## What is being asked
Take the records below and copy them exactly.

Records excerpted from a collection:
□ □ □

Computed values

GeSn5C2 (space group R3m) by optPBE-vdW -> electronic DOS in a window of about ±0.2 eV centered on the Fermi energy 0.317 states/eV per atom
tetragonal AuCu2VSe4 (space group P-42m) by HISS+SOC -> K0 33 GPa
BaS2O6 (space group R3), on the lattice of CaS2O6 by DFT-r2SCAN -> computed electronic band gap 6.35 eV
rhombohedral ZrSn3S6Se2 (space group R-3m) by PET-MAD-S 1.6 (machine-learned potential) -> Voigt–Reuss–Hill shear modulus 25.43 GPa, Hill-averaged Young's modulus 63.60 GPa, single-crystal elastic constant C11 79.12 GPa, single-crystal elastic constant C12 26.05 GPa, single-crystal elastic constant C13 21.42 GPa, single-crystal elastic constant C33 86.51 GPa
YCl (space group R-3m) by OFR2 (remark: doubtful: a missing or small moment may come from starting with too little spin, or none) -> electronic DOS in a window of about ±0.2 eV centered on the Fermi energy 1.787 states/eV per atom, average vF 0.811 10⁵ m/s
cubic K2SiCl6 (space group Fm-3m) by WC -> formation energy from the elements -1.72 eV atom⁻¹
orthorhombic CoAl5 (space group Pmmm) by DFT-PBEsol -> K0 111 GPa
trigonal HfZr2S3Se3 (space group P3m1) by HSEsol -> computed electronic band gap 1.25 eV
Rb2AcYTe2S2 (space group P2/m) by DFT-r2SCAN (remark: doubtful) -> me* 0.49 m_e
AlB2-type zirconium boride, +6.75% [11-20]/[1-100] shear strain by DFT-r2SCAN -> electronic DOS in a window of about ±0.2 eV centered on the Fermi energy 0.096 states/eV per atom, energy relative to the unstrained structure 38.60 meV/atom, shear stress component 17.63 GPa
trigonal ordered ZrS1.25Te0.75 (space group P3m1) by HSE06+D3(BJ) -> computed electronic band gap 0.00 eV
AuCuGa2Te3Se (space group Cm) by DFT-PBEsol -> Voigt–Reuss–Hill shear modulus 21.56 GPa, Hill-averaged Young's modulus 57.49 GPa, ω_max(Γ) of the simulation cell 224.1 cm^-1, excess enthalpy over a mechanical mixture of I-42m AuCuGa2Te4 and I-42m AuCuGa2Se4 8.670 meV/atom, νH 0.333, vL (polycrystal) 3.592 km s⁻¹
hexagonal ordered Sn0.5Ge0.5 (space group P-6m2) by WC -> electronic DOS in a window of about ±0.2 eV centered on the Fermi energy 0.057 states/eV per atom
rhombohedral niobium subnitride (Nb2N) (space group R-3m) by PBEsol+DMFT -> computed electronic band gap 0.00 eV [lab value: Nb2N (hexagonal, P63/mmc): band gap = 0 eV (a metal, no gap)]
rhombohedral CsRbSn2O3 (space group R-3m), -2.4% equibiaxial strain in (10-10) by DFT-PBEsol -> V/N 23.5 Å³/atom
rhombohedral LaOH (space group R-3m), using the AcOH cell parameters by r²SCAN+D3(BJ) -> low-frequency dielectric constant 19.2
TiCd2 (space group P4/nmm), on the lattice of TiAg2 by OFR2 -> electronic DOS in a window of about ±0.2 eV centered on the Fermi energy 0.640 states/eV per atom
tetragonal Sr2La4Pd3Pt3 (space group I4/mmm) by optB88-vdW (remark: doubtful: it includes the strain energy of another functional's geometry) -> formation energy from the elements -0.99 eV atom⁻¹
monoclinic potassium aurate(III) (KAuO2) (space group C2/m) by HLE17 -> hole effective mass mh* harmonically averaged over directions 2.064 m_e
orthorhombic ordered Mg0.5Zn0.5Se (space group Pmn21) by LAK (remark: doubtful: it includes the strain energy of another functional's geometry) -> formation energy from the elements -1.04 eV atom⁻¹
tetragonal NaLiIn2Te4 (space group I-4), +1.5% [001]/[100] shear strain by PBEsol+D3(BJ) -> computed Eg^dir 1.445 eV
hexagonal SnFe3Ge2 (space group P6/mmm) by r²SCAN+SOC -> net magnetization 1.10 μ_B/atom
γ-TaNO by DFT-HSE06 -> computed electronic band gap 3.40 eV [lab value: band gap = 2.03 eV (powder, optical)]
monoclinic ZnSiPSb (space group Cc), -0.75% equibiaxial strain in (001) by DFT-r2SCAN -> lowest zone-center optical phonon frequency (negative if imaginary) 76.85 cm^-1
Ca2CN2Cl2 (space group C2/m) by DFT-r2SCAN -> formation energy from the elements -1.80 eV atom⁻¹
cubic Ni3Co (space group Pm-3m), using the Ni3Sn cell parameters by HISS (remark: doubtful: the run may have ended in a false, metastable or unconverged electronic or spin state) -> lowest zone-center optical phonon frequency (negative if imaginary) 187.1 cm^-1
B2PSb (space group P-4m2) by DFT-PBEsol -> lowest zone-center optical phonon frequency (negative if imaginary) 203.0 cm^-1, direction-averaged lattice contribution to the thermal conductivity at 300 K 194.7 W/(m K), basal-plane (⊥ c) lattice thermal conductivity at T = 300 K 221.1 W/(m K), c-axis κ_lat at 300 K 141.8 W/(m K), directionally averaged lattice thermal conductivity at 300 K without isotope scattering 256.6 W/(m K)
monoclinic Ca2ZrSnN4 (space group P2/m), under 2 GPa by MACE-MPA-0 (machine-learned potential) -> V/N 13.3 Å³/atom
GaCl (space group Cmcm), +0.8% uniaxial strain along [001] by rVV10 (remark: doubtful) -> unit-cell parameter b 11.24 angstrom
orthorhombic YTiNO2 (space group I212121) by WC -> computed electronic band gap 1.36 eV
rhombohedral magnesium germanium nitride (MgGeN2) (space group R-3m), ε_[11-20] = -1%, uniaxial by PBEsol+D3 -> computed Eg^dir 2.873 eV [lab value: MgGeN2 (Pna21): band gap = 4.28 eV (film, optical transmittance)]
trigonal ordered ZnS0.5Se0.5 (space group P3m1) by PBEsol+U -> relative energy vs. the R3m polymorph 2.74 meV/atom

□ □ □

## Result
Computed values

GeSn5C2 (space group R3m) by optPBE-vdW -> electronic DOS in a window of about ±0.2 eV centered on the Fermi energy 0.317 states/eV per atom
tetragonal AuCu2VSe4 (space group P-42m) by HISS+SOC -> K0 33 GPa
BaS2O6 (space group R3), on the lattice of CaS2O6 by DFT-r2SCAN -> computed electronic band gap 6.35 eV
rhombohedral ZrSn3S6Se2 (space group R-3m) by PET-MAD-S 1.6 (machine-learned potential) -> Voigt–Reuss–Hill shear modulus 25.43 GPa, Hill-averaged Young's modulus 63.60 GPa, single-crystal elastic constant C11 79.12 GPa, single-crystal elastic constant C12 26.05 GPa, single-crystal elastic constant C13 21.42 GPa, single-crystal elastic constant C33 86.51 GPa
YCl (space group R-3m) by OFR2 (remark: doubtful: a missing or small moment may come from starting with too little spin, or none) -> electronic DOS in a window of about ±0.2 eV centered on the Fermi energy 1.787 states/eV per atom, average vF 0.811 10⁵ m/s
cubic K2SiCl6 (space group Fm-3m) by WC -> formation energy from the elements -1.72 eV atom⁻¹
orthorhombic CoAl5 (space group Pmmm) by DFT-PBEsol -> K0 111 GPa
trigonal HfZr2S3Se3 (space group P3m1) by HSEsol -> computed electronic band gap 1.25 eV
Rb2AcYTe2S2 (space group P2/m) by DFT-r2SCAN (remark: doubtful) -> me* 0.49 m_e
AlB2-type zirconium boride, +6.75% [11-20]/[1-100] shear strain by DFT-r2SCAN -> electronic DOS in a window of about ±0.2 eV centered on the Fermi energy 0.096 states/eV per atom, energy relative to the unstrained structure 38.60 meV/atom, shear stress component 17.63 GPa
trigonal ordered ZrS1.25Te0.75 (space group P3m1) by HSE06+D3(BJ) -> computed electronic band gap 0.00 eV
AuCuGa2Te3Se (space group Cm) by DFT-PBEsol -> Voigt–Reuss–Hill shear modulus 21.56 GPa, Hill-averaged Young's modulus 57.49 GPa, ω_max(Γ) of the simulation cell 224.1 cm^-1, excess enthalpy over a mechanical mixture of I-42m AuCuGa2Te4 and I-42m AuCuGa2Se4 8.670 meV/atom, νH 0.333, vL (polycrystal) 3.592 km s⁻¹
hexagonal ordered Sn0.5Ge0.5 (space group P-6m2) by WC -> electronic DOS in a window of about ±0.2 eV centered on the Fermi energy 0.057 states/eV per atom
rhombohedral niobium subnitride (Nb2N) (space group R-3m) by PBEsol+DMFT -> computed electronic band gap 0.00 eV [lab value: Nb2N (hexagonal, P63/mmc): band gap = 0 eV (a metal, no gap)]
rhombohedral CsRbSn2O3 (space group R-3m), -2.4% equibiaxial strain in (10-10) by DFT-PBEsol -> V/N 23.5 Å³/atom
rhombohedral LaOH (space group R-3m), using the AcOH cell parameters by r²SCAN+D3(BJ) -> low-frequency dielectric constant 19.2
TiCd2 (space group P4/nmm), on the lattice of TiAg2 by OFR2 -> electronic DOS in a window of about ±0.2 eV centered on the Fermi energy 0.640 states/eV per atom
tetragonal Sr2La4Pd3Pt3 (space group I4/mmm) by optB88-vdW (remark: doubtful: it includes the strain energy of another functional's geometry) -> formation energy from the elements -0.99 eV atom⁻¹
monoclinic potassium aurate(III) (KAuO2) (space group C2/m) by HLE17 -> hole effective mass mh* harmonically averaged over directions 2.064 m_e
orthorhombic ordered Mg0.5Zn0.5Se (space group Pmn21) by LAK (remark: doubtful: it includes the strain energy of another functional's geometry) -> formation energy from the elements -1.04 eV atom⁻¹
tetragonal NaLiIn2Te4 (space group I-4), +1.5% [001]/[100] shear strain by PBEsol+D3(BJ) -> computed Eg^dir 1.445 eV
hexagonal SnFe3Ge2 (space group P6/mmm) by r²SCAN+SOC -> net magnetization 1.10 μ_B/atom
γ-TaNO by DFT-HSE06 -> computed electronic band gap 3.40 eV [lab value: band gap = 2.03 eV (powder, optical)]
monoclinic ZnSiPSb (space group Cc), -0.75% equibiaxial strain in (001) by DFT-r2SCAN -> lowest zone-center optical phonon frequency (negative if imaginary) 76.85 cm^-1
Ca2CN2Cl2 (space group C2/m) by DFT-r2SCAN -> formation energy from the elements -1.80 eV atom⁻¹
cubic Ni3Co (space group Pm-3m), using the Ni3Sn cell parameters by HISS (remark: doubtful: the run may have ended in a false, metastable or unconverged electronic or spin state) -> lowest zone-center optical phonon frequency (negative if imaginary) 187.1 cm^-1
B2PSb (space group P-4m2) by DFT-PBEsol -> lowest zone-center optical phonon frequency (negative if imaginary) 203.0 cm^-1, direction-averaged lattice contribution to the thermal conductivity at 300 K 194.7 W/(m K), basal-plane (⊥ c) lattice thermal conductivity at T = 300 K 221.1 W/(m K), c-axis κ_lat at 300 K 141.8 W/(m K), directionally averaged lattice thermal conductivity at 300 K without isotope scattering 256.6 W/(m K)
monoclinic Ca2ZrSnN4 (space group P2/m), under 2 GPa by MACE-MPA-0 (machine-learned potential) -> V/N 13.3 Å³/atom
GaCl (space group Cmcm), +0.8% uniaxial strain along [001] by rVV10 (remark: doubtful) -> unit-cell parameter b 11.24 angstrom
orthorhombic YTiNO2 (space group I212121) by WC -> computed electronic band gap 1.36 eV
rhombohedral magnesium germanium nitride (MgGeN2) (space group R-3m), ε_[11-20] = -1%, uniaxial by PBEsol+D3 -> computed Eg^dir 2.873 eV [lab value: MgGeN2 (Pna21): band gap = 4.28 eV (film, optical transmittance)]
trigonal ordered ZnS0.5Se0.5 (space group P3m1) by PBEsol+U -> relative energy vs. the R3m polymorph 2.74 meV/atom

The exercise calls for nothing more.